■ TEXT UNDER STUDY ■
■ ■ ■ ■ ■
2
$\begingroup$

For languages A and B, let the shuffle of A and B be the language
$ \{w| w = a_1b_1···a_kb_k,$ where $a_1···a_k ∈ A$ and $b_1···b_k ∈ B,$ each$ a_i,b_i ∈ Σ^∗\}$.
Show that the class of regular languages is closed under shuffle.

Approach: If A and B are regular, then there exists an NFA R and T that recognizes them. I was thinking I could run R and T in parallel, so I would start running R by processing $a_1$ and then by using non-determinism, I would jump to the NFA T to process $b_1$. In this process I make sure that both NFAs aren't executed the original way because that would result in accepted strings that are not in the language, so I try to disconnect the edges in each NFA to jump to the other NFA and then disconnect again the edges of this NFA to come back to the previos NFA.. Is this process clear?

Here is the proof, but some lines are a bit unclear to me.enter image description here

I can't understand d)i. I don't understand how the transition function works. How does it detect whether we are at DFA A OR B?

  • 0
    [Related](http://math.stackexchange.com/a/2134503/123852).2017-02-17
  • 0
    @FabioSomenzi.. can you explain (d)i? Why does it mean with N can make $D_A$ in $q_A$2017-02-17
  • 0
    http://www.cs.nthu.edu.tw/~wkhon/assignments/assign1ans.pdf2017-02-17
  • 0
    [Also asked on cs exchange](https://cs.stackexchange.com/questions/70408/show-that-the-class-of-regular-languages-is-closed-under-shuffle)2018-08-25

2 Answers 2

1

There is a problem in that solution because it says that $N$ should accept the empty string. However, the shuffle of two languages $A$ and $B$ contains the empty word if and only if both $A$ and $B$ contain it.

Aside from that, the solution is OK. The constructed automaton uses nondeterminism to guess how the input string $w$ is to be divided into substrings $a_1, a_2, \ldots, a_k$ and $b_1,b_2, \ldots, b_k$ such that $A$ contains $a_1 \cdots a_k$ and $B$ contains $b_1 \cdots b_k$.

Input letters are consumed by either the acceptor of $A$ or the acceptor of $B$. In its infinite wisdom, the nondeterministic automaton doles out individual letters to the right acceptor, if there is indeed a way to split the input word into two words, one in $A$ and the other in $B$.

The new initial state $q_0$ is added because they want to accept the empty string regardless. Otherwise, taking $(q_A,q_B)$ as initial state would work just fine.
■ ■ ■ ■ ■
List all the URLs that appear in the thread above on the shuffle of regular languages, in the order they occur.

■ SUPPLIED MATERIAL ■
■ ■ ■ ■ ■
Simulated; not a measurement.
{"formula": "MnAlBr6", "space_group": "C2/m", "property": "electric field gradients and quadrupole couplings", "method": {"name": "r²SCAN+U+rVV10 (U = 1.7 eV on Mn)", "program": "dft", "known_error": "In our tests on 74 crystals, none a known magnet or with a U, 83 quadrupole couplings lay typically 10% from the measured ones, but small ones can be far off, and in four salts with nearly degenerate d orbitals Fe's Mössbauer splittings were mostly 1.6 to 3 times too large."}, "notes": ["The gradients are for atoms at rest. Vzz is the tensor's principal value of largest size. A coupling is the size of eQVzz/h, for the isotope's tabulated quadrupole moment Q (Stone, IAEA, INDC(NDS)-0833, 2021). A site's number counts its element's sites in the structure's order.", "The gradients are those of the magnetic state, whose order, uneven filling of the orbitals or slight distortion can give a site a gradient or an asymmetry that the structure's symmetry forbids. Where it makes a site's atoms differ, the largest is given. An NQR line leaves out the hyperfine field of that order, which would split it.", "The remaining notes are on the crystal's structure and ground state.", "In our tests on five chlorides and bromides, the gap in r²SCAN with a U was up to 1.5 eV too narrow.", "r²SCAN+U+rVV10 can choose the wrong magnetic order, or give one to a crystal that really has none."], "caution": "Some of these results are doubtful; see the notes after them.", "values": {"sites": {"Mn": {"Vzz_1e21_V_per_m2": -2.9, "asymmetry": 0.01, "isotope": "55Mn", "quadrupole_coupling_size_MHz": 23.1, "highest_NQR_line_MHz": 6.94}, "Al": {"Vzz_1e21_V_per_m2": -1.71, "asymmetry": 0.2, "isotope": "27Al", "quadrupole_coupling_size_MHz": 6.07, "highest_NQR_line_MHz": 1.81}, "Br1": {"Vzz_1e21_V_per_m2": 21.6, "asymmetry": 0.97, "Vzz_axis": "towards a neighbouring Al", "isotope": "79Br", "quadrupole_coupling_size_MHz": 161, "highest_NQR_line_MHz": 92.1}, "Br2": {"Vzz_1e21_V_per_m2": -32.9, "asymmetry": 0.57, "Vzz_axis": "at 89° to its shortest bond (to Mn)", "isotope": "79Br", "quadrupole_coupling_size_MHz": 246, "highest_NQR_line_MHz": 129}}}, "structure": {"cell": {"a": 6.558, "b": 11.094, "c": 6.277, "beta": 85.24}, "sites": [["Mn", "2a", 0, 0, 0], ["Al", "2c", 0, 0, 0.5], ["Br", "4i", 0.3122, 0, 0.2591], ["Br", "8j", 0.1458, 0.1549, 0.7429]], "relaxed_in": "r²SCAN+U+rVV10 (U = 1.7 eV on Mn)", "starting_structure": "a calculated one from the Alexandria database"}, "ground_state": {"method": "r²SCAN+U+rVV10", "program": "dft", "energy_above_hull_meV_per_atom": 86, "magnetic_order": "antiferromagnetic"}, "notes_on_the_results": {"notes": ["By Löwdin's projections, Br1's p orbital along the axis of Vzz holds 1.66 electrons, and the two across it 1.88 each on average; Br2's p orbital along the axis of Vzz holds 1.95 electrons, and the two across it 1.68 each on average. These counts move charge from anions to cations, so they compare only between sites with like neighbours, and to about 0.03 electron. In our tests such counts followed large changes of a gradient, but not always those of about 10%.", "Where the asymmetry is near 1, Vzz's sign and axis say little.", "The remaining notes are on the crystal's structure and ground state.", "The crystal's relaxation moved far from the starting structure.", "The electrons with a U may settle in several states, and this is the lowest that a search found in this cell."]}, "run_times": {"this_property": ["r²SCAN+U+rVV10 single point with electric field gradients (16 atoms, 216 k-points, spin-polarised): 46 s on 16 vCPUs (Intel Xeon).", "r²SCAN+U+rVV10 single point (16 atoms, 216 k-points, spin-polarised): 51 s on 16 vCPUs (Intel Xeon).", "Together these used 26 vCPU-minutes."]}}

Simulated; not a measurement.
{"formula": "AgCrTiS4", "space_group": "P2/m", "property": "altermagnetism and spin splitting", "method": {"name": "r²SCAN", "program": "dft", "known_error": "Its classing of a given order agreed with a second analysis for all 137 antiferromagnets in our tests, so it is as sure as the calculated order and structure."}, "notes": ["The remaining notes are on the crystal's structure and ground state.", "r²SCAN can choose the wrong magnetic order, or give one to a crystal that really has none."], "caution": "The crystal's structure or ground state is in some doubt; see the notes after the results.", "structure": {"cell": {"a": 5.983, "b": 3.485, "c": 12.71, "beta": 90.47}, "sites": [["Ag", "1a", 0, 0, 0], ["Ag", "1h", 0.5, 0.5, 0.5], ["Cr", "2m", 0.013, 0, 0.7478], ["Ti", "2n", 0.4803, 0.5, 0.7528], ["S", "2m", 0.3282, 0, 0.3531], ["S", "2m", 0.3395, 0, 0.8642], ["S", "2n", 0.1575, 0.5, 0.1484], ["S", "2n", 0.1666, 0.5, 0.6387]], "relaxed_in": "r²SCAN", "starting_structure": "a calculated one from the Materials Project"}, "values": {"is_altermagnet": false, "largest_spin_moment_within_a_sphere_μB": 2.69}, "ground_state": {"method": "r²SCAN", "program": "dft", "energy_above_hull_meV_per_atom": 14, "magnetic_order": "antiferromagnetic"}, "notes_on_the_results": {"notes": ["In the calculated order, spins are parallel out to 3.48 Å, and opposed in all of the Cr–Cr pairs at 5.98 Å and in all at 6.30 Å. The real crystal's pattern can be another.", "It isn't an altermagnet, since a translation takes one spin's atoms to the other's, which makes the two spins' bands the same at every k-point. None of the orders that were searched is one.", "The remaining notes are on the crystal's structure and ground state.", "Another structure of this formula, one from the Materials Project in space group I2_12_12_1, lies 10 meV per atom below the crystal.", "Without a U, the gap in r²SCAN of a compound with moments on an open d shell can be several times too narrow."]}}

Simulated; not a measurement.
{"formula": "Sc12Ni6Pd", "space_group": "Im-3", "property": "a calculation that gave no result", "of": {"calculation": "magnetocrystalline anisotropy", "settings": {"functional": "r2SCAN", "self-consistent": false}}, "method": {"name": "magnetocrystalline anisotropy, for the crystal as relaxed in r²SCAN", "program": "dft"}, "caution": "The crystal's structure or ground state is in some doubt; see the notes after the results.", "structure": {"cell": {"a": 8.929}, "sites": [["Sc", "24g", 0, 0.1858, 0.2951], ["Ni", "12e", 0.1319, 0, 0.5], ["Pd", "2a", 0, 0, 0]], "relaxed_in": "r²SCAN", "starting_structure": "a calculated one from the Alexandria database"}, "ground_state": {"method": "r²SCAN", "program": "dft", "energy_above_hull_meV_per_atom": 50, "magnetic_order": "ferromagnetic"}, "notes_on_the_results": {"notes": ["No orbital moments are given, since the spins' response to spin–orbit coupling could not be solved. By its cubic symmetry the crystal has no anisotropy of second order.", "The remaining notes are on the crystal's structure and ground state.", "DFT often gives a metal weak moments that the real one lacks, so this one's may not be real."]}, "run_times": {"this_calculation": ["r²SCAN single point with force-theorem magnetic anisotropy, stopped by an error (19 atoms, 5×5×5 k-mesh, spin-polarised): 49 s on 16 vCPUs (Intel Xeon)."]}}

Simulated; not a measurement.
{"series": "Interstitials diffusing along the Σ3 (111) twin boundary of CoSi (B20)", "what_changes": "the moving element", "about": "These values are gathered from the members' own records, and the series may have further members that aren't given here. A pair of members is compared in the methods that have both. The methods disagree on it if two put it in opposite orders, each by more than any stated margin, and it's otherwise too close to tell if one is within that margin. Signs are counted likewise. A percentage is null where the mean size is within the margin. Agreement between methods doesn't show that they're right.", "quantities": [{"quantity": "migration barrier in the easiest direction, in eV", "methods_and_checks": ["Each migration barrier counts from the lowest state in its own cell, so a boundary that binds the mover can have a higher one than the crystal and still carry more. A migration barrier leaves out the cost of forming the defect. Antisites weren't sought beside a guest, while one of the host's own defects stands for any small group that was found with that atom less or more. Our values of diffusion for this sort of material haven't been compared with measurements."], "members": [{"member": "the Si interstitial"}, {"member": "the Co interstitial"}]}, {"quantity": "segregation energy of the lowest state, in eV (negative where it's bound)", "methods_and_checks": ["Each migration barrier counts from the lowest state in its own cell, so a boundary that binds the mover can have a higher one than the crystal and still carry more. A migration barrier leaves out the cost of forming the defect. Antisites weren't sought beside a guest, while one of the host's own defects stands for any small group that was found with that atom less or more. Our values of diffusion for this sort of material haven't been compared with measurements."], "members": [{"member": "the Si interstitial"}, {"member": "the Co interstitial"}]}, {"quantity": "migration barrier in the easiest direction less the perfect crystal's, in eV", "methods_and_checks": ["Each migration barrier counts from the lowest state in its own cell, so a boundary that binds the mover can have a higher one than the crystal and still carry more. A migration barrier leaves out the cost of forming the defect. Antisites weren't sought beside a guest, while one of the host's own defects stands for any small group that was found with that atom less or more. Our values of diffusion for this sort of material haven't been compared with measurements."], "members": [{"member": "the Si interstitial"}, {"member": "the Co interstitial"}]}, {"quantity": "activation energy of that mover's dilute flux in the easiest direction less the perfect crystal's, in eV (with the segregation energy counted)", "methods_and_checks": ["Each migration barrier counts from the lowest state in its own cell, so a boundary that binds the mover can have a higher one than the crystal and still carry more. A migration barrier leaves out the cost of forming the defect. Antisites weren't sought beside a guest, while one of the host's own defects stands for any small group that was found with that atom less or more. Our values of diffusion for this sort of material haven't been compared with measurements."], "members": [{"member": "the Si interstitial"}, {"member": "the Co interstitial"}]}]}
■ ■ ■ ■ ■
■ REPLY ■
http://math.stackexchange.com/a/2134503/123852
http://www.cs.nthu.edu.tw/~wkhon/assignments/assign1ans.pdf
https://cs.stackexchange.com/questions/70408/show-that-the-class-of-regular-languages-is-closed-under-shuffle